* **EXERCISE INSTRUCTIONS**
Return the opening lines of the material, word for word. End with the line that contains "LaAs2 & Cmce".

(GIVEN RECORDS)

First-principles data

compound & symmetry & case & method & remark & result & observed \\
\hline
calcium magnesium zinc arsenide (CaMgZn$_4$As$_4$) & P2/m, #10 & (001) plane strained biaxially by -2.4% & PET-OMAD-S (machine-learned potential) & - & lowest optical phonon at the zone centre (negative if imaginary) 64.05 cm⁻¹ & - \\
hafnium zirconium nitride (HfZr$_2$N$_3$) & I4/mmm, #139 & under uniaxial strain of -1.6% in the [001] direction & DFT-PBEsol & - & density of states within about 0.2 eV of the Fermi level 0.302 states/eV per atom; energy relative to the unstrained cell 5.693 meV/atom; uniaxial stress, positive in tension -9.700 GPa & - \\
CaCoSi2O6 & C2/c & -1% uniaxial strain along [010] & MACE-MPA-0 (machine-learned potential) & - & volume 12 Å³/atom & unstrained CaCoSi2O6 (C2/c): volume 11.09 Å³/atom (diffraction) \\
zirconium nitride (ZrN) & P6$_3$/mmc, #194 & (0001) plane strained biaxially by +1.5% & DFT (LDA) & without LO-TO splitting & highest zone-center phonon frequency 657 cm-1 & - \\
NbW2MoSe8 & Pmm2 & -2% uniaxial strain along [001] & rev-vdW-DF2 & - & longest distance from Se to its first shell of neighbours 2.582 Å; mean transverse strain 0.410 % & - \\
WPtS2Te2 & P-6m2 & - & PBE+D3(BJ) & - & density 9.204 g/cm³; mean distance to the nearest neighbour 2.582 Å; lattice constant a 3.483 Å; lattice constant c 11.99 Å; mean distance from the Pt site to its 6 nearest neighbours 2.442 Å & - \\
LaAs2 & Cmce & - & PBE+D3(BJ) & - & theoretical band gap 0.0 eV & - \\
titanium oxide (TiO$_2$) & P3$_1$21, #152 & in the unit cell of GeO$_2$ & DFT (LDA) & - & mean distance to the nearest neighbour 1.797 Å; mean distance from the Ti site to its 4 nearest neighbours 1.800 Å & - \\
Cr$_3$TaCN$_3$ & P3m1, #156 & - & PET-OMat-S (machine-learned potential) & - & volume 9 Å³/atom & - \\
Co-Al compound CoAl & Pm-3m, #221 & in the unit cell of RhAl & rSCAN & - & theoretical band gap 0.0 eV & unstrained CoAl (Pm-3m): band gap 0 eV (metallic, no gap) \\
osmium cobalt nickel silicide (OsCoNiSi$_6$) & Imm2, #44 & - & MACE-MPA-0 (machine-learned potential) & without LO-TO splitting & highest zone-center phonon frequency 378 cm-1 & - \\
HfSiC$_2$ & P3m1, #156 & shear strain of +0.75% between the [1-100] and [0001] directions & DFT-PBE & - & energy relative to the unstrained cell 0.038 meV/atom; shear stress 0.121 GPa & - \\
B2 TiAu & - & - & EAM (force field) & - & shear modulus (Hill average) 19.27 GPa; Young's modulus (Hill average) 55.12 GPa; elastic constant C11 133.6 GPa; elastic constant C12 131.1 GPa; elastic constant C44 58.52 GPa & - \\
In$_2$CTe & R-3m, #166 & external pressure of 1.5 GPa & DFT-PBEsol & - & density of states within about 0.2 eV of the Fermi level 0.339 states/eV per atom; mean Fermi velocity 8.026 10⁵ m/s & - \\
WMo3S8 & Cm & - & GFN1-xTB (tight binding) & doubtful: it relaxed to a cell whose proportions differ from the given one's by over 8% & hole mass (harmonic mean over directions) 0.879 m_e & - \\
W3MoS4Se4 & P3m1 & -3% biaxial strain in the (0001) plane & DFT (LDA) & - & theoretical smallest direct gap 1.321 eV & - \\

(End GIVEN RECORDS)

* **FINAL ANSWER**
First-principles data

compound & symmetry & case & method & remark & result & observed \\
\hline
calcium magnesium zinc arsenide (CaMgZn$_4$As$_4$) & P2/m, #10 & (001) plane strained biaxially by -2.4% & PET-OMAD-S (machine-learned potential) & - & lowest optical phonon at the zone centre (negative if imaginary) 64.05 cm⁻¹ & - \\
hafnium zirconium nitride (HfZr$_2$N$_3$) & I4/mmm, #139 & under uniaxial strain of -1.6% in the [001] direction & DFT-PBEsol & - & density of states within about 0.2 eV of the Fermi level 0.302 states/eV per atom; energy relative to the unstrained cell 5.693 meV/atom; uniaxial stress, positive in tension -9.700 GPa & - \\
CaCoSi2O6 & C2/c & -1% uniaxial strain along [010] & MACE-MPA-0 (machine-learned potential) & - & volume 12 Å³/atom & unstrained CaCoSi2O6 (C2/c): volume 11.09 Å³/atom (diffraction) \\
zirconium nitride (ZrN) & P6$_3$/mmc, #194 & (0001) plane strained biaxially by +1.5% & DFT (LDA) & without LO-TO splitting & highest zone-center phonon frequency 657 cm-1 & - \\
NbW2MoSe8 & Pmm2 & -2% uniaxial strain along [001] & rev-vdW-DF2 & - & longest distance from Se to its first shell of neighbours 2.582 Å; mean transverse strain 0.410 % & - \\
WPtS2Te2 & P-6m2 & - & PBE+D3(BJ) & - & density 9.204 g/cm³; mean distance to the nearest neighbour 2.582 Å; lattice constant a 3.483 Å; lattice constant c 11.99 Å; mean distance from the Pt site to its 6 nearest neighbours 2.442 Å & - \\
LaAs2 & Cmce & - & PBE+D3(BJ) & - & theoretical band gap 0.0 eV & - \\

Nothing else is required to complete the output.